What if we’ve got only one shot at representing something? The more times one tries to write about something the more confused the something becomes with the writing. What if I’ve mined my life already?
* * *
My stepfather won’t give up his tub of change for Christmas. My mother just doesn’t understand. He wants to fill it up, he says. She says, If I’d've known that I wouldn’t've gotten him such a big tub. It’s a big galvanized silver thing from a hardware store. It has two handles, but even only halfway full I can’t lift it. He puts his pocket change in it every day after work, when he lines up his wallet and his comb and keys. I guess it’s a nearly a year’s worth now. Apparently when she said she wanted it for Christmas gifts, he rolled his eyes. She’s told me this on the phone three times. He must not even like Christmas, she says. But I’ve sure he’ll relent.
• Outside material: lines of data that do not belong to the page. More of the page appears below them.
First-principles data

| Formula | Method | dω_max/dP [cm-1/GPa] | Mode Grüneisen parameter of the highest-frequency phonon | γ_min for phonon modes with ω ≥ 50 cm-1 | Bulk modulus [GPa] |
|---|---|---|---|---|---|
| L12 MnNi₃ | r²SCAN | 3.2 | 2.01 | 1.75 | 189 |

Computed values

r2SCAN on r2SCAN+rVV10 geometries run on free-standing (112) slab of tetragonal (P42/nmc) HfO2 with 8 cation layers, indices based on a 3.6 × 3.6 × 5.2 Å unit cell, F substituted for 2 O per 36 Å² on each face, 2 F per O removed (remark: not checked against measurements) finished: energy of the crystal that it was cut from relative to the bulk monoclinic (P21/c) phase = 147.5 meV per cation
Task: estimate the r²SCAN+rVV10 result for Rb2ZrBr4Cl2 in I4/mmm.
Answer: nearest neighbours (Zr–Cl) 2.45 Å, nearest neighbours (Zr–Br) 2.63 Å and nearest neighbours (Rb–Br) 3.67 Å

Task: estimate the r2SCAN meta-GGA result for tetragonal InMg8 in I4/mmm.
Answer: nearest neighbours (Mg–Mg) 3.14 Å and nearest neighbours (Mg–In) 3.15 Å

Q: What does r²SCAN+rVV10 give for Cs2RbSn2Br7 in I4/mmm?
A: The nearest neighbours (Sn–Br) is 2.88 Å, the nearest neighbours (Cs–Br) is 3.54 Å and the nearest neighbours (Rb–Br) is 3.98 Å.

Q: What does r2SCAN meta-GGA give for monoclinic Mo3Eu2O12 in C2/c?
A: The nearest neighbours (Mo–O) is 1.74 Å and the nearest neighbours (Eu–O) is 2.37 Å.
DFT results

- orthorhombic CoPt2Ni (space group Pmm2, orthorhombic): r²SCAN+rVV10 density of states within about 0.2 eV of the Fermi energy 0.885 states/eV per atom, mean Fermi velocity ⟨v_F⟩ 3.579 10⁵ m/s, spin polarization near E_F -68.14 %, max. atomic spin moment m_s 2.190 μ_B
- trigonal Cd4Hg2Se3Te3 (space group P3m1, trigonal), Au atom occupying a Hg lattice site (next to 1 Se and 3 Te), 1 in 6: HSE (remark: doubtful) net spin magnetization integrated over the cell 0.000 μ_B, max. atomic spin moment m_s 0.000 μ_B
DFT results

Cs2AgGa3F12 (R-3m)
functional: HSE06
calculated smallest direct band-gap energy Eg,dir: 4.86 eV
calculated band-gap energy (incl. SOC): 4.76 eV

EuSc2Se4 (Pnma)
functional: HSE06
calculated smallest direct band-gap energy Eg,dir: 1.48 eV

Na2FeS2 (Ibam, orthorhombic)
functional: r²SCAN
calculated smallest direct band-gap energy Eg,dir: 1.34 eV

Mg2GeSiN4 (Pmn21, orthorhombic)
functional: HSE06
calculated smallest direct band-gap energy Eg,dir: 3.97 eV
calculated band-gap energy (incl. SOC): 3.97 eV

La2YScS6 (P21/c, monoclinic)
functional: r²SCAN
calculated smallest direct band-gap energy Eg,dir: 2.34 eV

YB3O6 (Ibam, orthorhombic)
functional: HSE06
calculated smallest direct band-gap energy Eg,dir: 7.20 eV
calculated band-gap energy (incl. SOC): 6.93 eV

C2H8Co3O10S2 (P21/c, monoclinic)
functional: HSE06
calculated smallest direct band-gap energy Eg,dir: 4.45 eV

KLu(C2O4)2·4H2O (I41/a, tetragonal)
functional: HSE06
calculated smallest direct band-gap energy Eg,dir: 5.31 eV
calculated band-gap energy (incl. SOC): 5.28 eV

Ag2UO2(PO4)2 (C2/m)
functional: HSE06
calculated smallest direct band-gap energy Eg,dir: 2.30 eV
calculated band-gap energy (incl. SOC): 2.18 eV

PdBrF (R-3m, rhombohedral)
functional: r2SCAN+rVV10
calculated smallest direct band-gap energy Eg,dir: 0.91 eV

Na2Ra2UO2S4 (P-1)
functional: HSE06
calculated smallest direct band-gap energy Eg,dir: 2.63 eV
calculated band-gap energy (incl. SOC): 2.39 eV
calculated direct band gap with SOC: 2.39 eV

TlMnGaSe3 (P21/m)
functional: r2SCAN+rVV10
calculated smallest direct band-gap energy Eg,dir: 0.68 eV
calculated band-gap energy (incl. SOC): 0.53 eV

VMoSe4 (P-6m2, hexagonal)
functional: HSE06
calculated smallest direct band-gap energy Eg,dir: 0.53 eV

Ba3ZnSi2 (P21/c, monoclinic)
functional: HSE06
calculated smallest direct band-gap energy Eg,dir: 0.92 eV
calculated band-gap energy (incl. SOC): 0.80 eV

K2B2S5 (Pnma, orthorhombic)
functional: HSE06
calculated smallest direct band-gap energy Eg,dir: 3.89 eV
calculated band-gap energy (incl. SOC): 3.89 eV

CrCoGe (Pnma, orthorhombic)
functional: r²SCAN
calculated smallest direct band-gap energy Eg,dir: 0.16 eV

I don’t know how they’ll get all that change to the bank, but I’m sure he’ll relent.
* * *
I have vague notions of the art I could be creating, and yet I slip into my clean sheets and say, tomorrow, tomorrow. I envy the clicking keys of my neighbor, working, yet let her metronome pass me into dreamlessness, all hopes for tomorrow. But tomorrow I will only again be seduced by vile television, consumerism, candy, politics. Tomorrow I will do no better. There is no tomorrow for an artist. There is only now. If I am not creating now it is unlikely I ever will. And so it is that I meet my worthlessness and caress her in my fresh linens, my messy room, my cold city.